> _TASK BRIEF_
The answer must be an exact transcription of every record.

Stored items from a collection
____________

Measured properties

By experiment, one obtains for CoCu2SnSSe3 (I-42m, 97% dense, 295 K) a transverse speed of sound of 1.991 km/s.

[measured] CaTa4O11 (P6322): Nb fraction Nb/(Nb+Ta) on the seven-coordinate (pentagonal bipyramidal) Ta site in Ca(Ta2.82Nb1.18)O11, against 0.273 on the octahedral Ta site: Nb slightly prefers the seven-coordinate site: value = 0.302 site fraction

[lab-measured] Nb (Im-3m, bcc, tunnelling): electron–phonon coupling constant = 1.04
[lab-measured] TaC (Fm-3m, powder, rock salt, McMillan): electron–phonon coupling constant = 0.65
[lab-measured] Ta0.9W0.1Se2 (R3m, 3-layer polytype, McMillan): electron–phonon coupling constant = 0.61
[lab-measured] Mo0.9Re0.1 (Im-3m, McMillan): electron–phonon coupling constant = 0.508
[lab-measured] BaGe3 (P63/mmc, polycrystal, McMillan): electron–phonon coupling constant = 0.71
[lab-measured] Re0.77Mo0.23 (I-43m, McMillan): electron–phonon coupling constant = 0.76
[lab-measured] LaIrSi3 (I4mm, ceramic, BaNiSn3-type tetragonal, McMillan): electron–phonon coupling constant = 0.41
[lab-measured] ThMo2Si2C (P4/mmm, polycrystal, McMillan): electron–phonon coupling constant = 0.49
[lab-measured] V2.8Co0.2Si (Pm-3n, A15 cubic, McMillan): electron–phonon coupling constant = 0.72
[lab-measured] HfOs2 (P63/mmc, polycrystal, McMillan): electron–phonon coupling constant = 0.53
[lab-measured] YB6 (Pm-3m, by the Allen–Dynes form of McMillan's formula, from the heat capacity's jump, on a single crystal): electron–phonon coupling constant = 1.01
[lab-measured] Nb0.58Mo0.42 (Im-3m, McMillan): electron–phonon coupling constant = 0.376
[lab-measured] LaSnRh (P-62m, McMillan): electron–phonon coupling constant = 0.47
[lab-measured] CaRh2 (Fd-3m, polycrystal, McMillan): electron–phonon coupling constant = 0.63
[lab-measured] Nb0.9Mo0.1 (Im-3m, McMillan): electron–phonon coupling constant = 0.669
[lab-measured] WS2 (C2/m, powder, McMillan): electron–phonon coupling constant = 0.9
[lab-measured] Re0.5W0.5C (Fm-3m, rocksalt, McMillan): electron–phonon coupling constant = 0.571
[lab-measured] Sn4Ir (I41/acd, by McMillan's formula from the critical temperature, on a single crystal): electron–phonon coupling constant = 0.46
[lab-measured] NbSnNi2 (Fm-3m, McMillan): electron–phonon coupling constant = 0.61
[lab-measured] Nb4.77Te4 (I4/m, McMillan): electron–phonon coupling constant = 0.44
[lab-measured] Mo3Sb7 (Im-3m, polycrystal, McMillan): electron–phonon coupling constant = 0.57
[lab-measured] Lu1.00Ni0.68Si3.13 (Cmmm, McMillan): electron–phonon coupling constant = 0.44
[lab-measured] Zr4Rh2O (Fd-3m, polycrystal, McMillan): electron–phonon coupling constant = 0.73
[lab-measured] Nb20.4Ru5.7Ge3.9 (P42/mnm, sigma phase (CrFe type), McMillan): electron–phonon coupling constant = 0.49
[lab-measured] La3Se4 (I-43d, McMillan): electron–phonon coupling constant = 0.87
[lab-measured] LiTi2O4 (Fd-3m, polycrystal, McMillan): electron–phonon coupling constant = 0.64
[lab-measured] ZrPd2Al (Fm-3m, polycrystal, McMillan): electron–phonon coupling constant = 0.65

____________

> _TASK RESULT_
Measured properties

By experiment, one obtains for CoCu2SnSSe3 (I-42m, 97% dense, 295 K) a transverse speed of sound of 1.991 km/s.

[measured] CaTa4O11 (P6322): Nb fraction Nb/(Nb+Ta) on the seven-coordinate (pentagonal bipyramidal) Ta site in Ca(Ta2.82Nb1.18)O11, against 0.273 on the octahedral Ta site: Nb slightly prefers the seven-coordinate site: value = 0.302 site fraction

[lab-measured] Nb (Im-3m, bcc, tunnelling): electron–phonon coupling constant = 1.04
[lab-measured] TaC (Fm-3m, powder, rock salt, McMillan): electron–phonon coupling constant = 0.65
[lab-measured] Ta0.9W0.1Se2 (R3m, 3-layer polytype, McMillan): electron–phonon coupling constant = 0.61
[lab-measured] Mo0.9Re0.1 (Im-3m, McMillan): electron–phonon coupling constant = 0.508
[lab-measured] BaGe3 (P63/mmc, polycrystal, McMillan): electron–phonon coupling constant = 0.71
[lab-measured] Re0.77Mo0.23 (I-43m, McMillan): electron–phonon coupling constant = 0.76
[lab-measured] LaIrSi3 (I4mm, ceramic, BaNiSn3-type tetragonal, McMillan): electron–phonon coupling constant = 0.41
[lab-measured] ThMo2Si2C (P4/mmm, polycrystal, McMillan): electron–phonon coupling constant = 0.49
[lab-measured] V2.8Co0.2Si (Pm-3n, A15 cubic, McMillan): electron–phonon coupling constant = 0.72
[lab-measured] HfOs2 (P63/mmc, polycrystal, McMillan): electron–phonon coupling constant = 0.53
[lab-measured] YB6 (Pm-3m, by the Allen–Dynes form of McMillan's formula, from the heat capacity's jump, on a single crystal): electron–phonon coupling constant = 1.01
[lab-measured] Nb0.58Mo0.42 (Im-3m, McMillan): electron–phonon coupling constant = 0.376
[lab-measured] LaSnRh (P-62m, McMillan): electron–phonon coupling constant = 0.47
[lab-measured] CaRh2 (Fd-3m, polycrystal, McMillan): electron–phonon coupling constant = 0.63
[lab-measured] Nb0.9Mo0.1 (Im-3m, McMillan): electron–phonon coupling constant = 0.669
[lab-measured] WS2 (C2/m, powder, McMillan): electron–phonon coupling constant = 0.9
[lab-measured] Re0.5W0.5C (Fm-3m, rocksalt, McMillan): electron–phonon coupling constant = 0.571
[lab-measured] Sn4Ir (I41/acd, by McMillan's formula from the critical temperature, on a single crystal): electron–phonon coupling constant = 0.46
[lab-measured] NbSnNi2 (Fm-3m, McMillan): electron–phonon coupling constant = 0.61
[lab-measured] Nb4.77Te4 (I4/m, McMillan): electron–phonon coupling constant = 0.44
[lab-measured] Mo3Sb7 (Im-3m, polycrystal, McMillan): electron–phonon coupling constant = 0.57
[lab-measured] Lu1.00Ni0.68Si3.13 (Cmmm, McMillan): electron–phonon coupling constant = 0.44
[lab-measured] Zr4Rh2O (Fd-3m, polycrystal, McMillan): electron–phonon coupling constant = 0.73
[lab-measured] Nb20.4Ru5.7Ge3.9 (P42/mnm, sigma phase (CrFe type), McMillan): electron–phonon coupling constant = 0.49
[lab-measured] La3Se4 (I-43d, McMillan): electron–phonon coupling constant = 0.87
[lab-measured] LiTi2O4 (Fd-3m, polycrystal, McMillan): electron–phonon coupling constant = 0.64
[lab-measured] ZrPd2Al (Fm-3m, polycrystal, McMillan): electron–phonon coupling constant = 0.65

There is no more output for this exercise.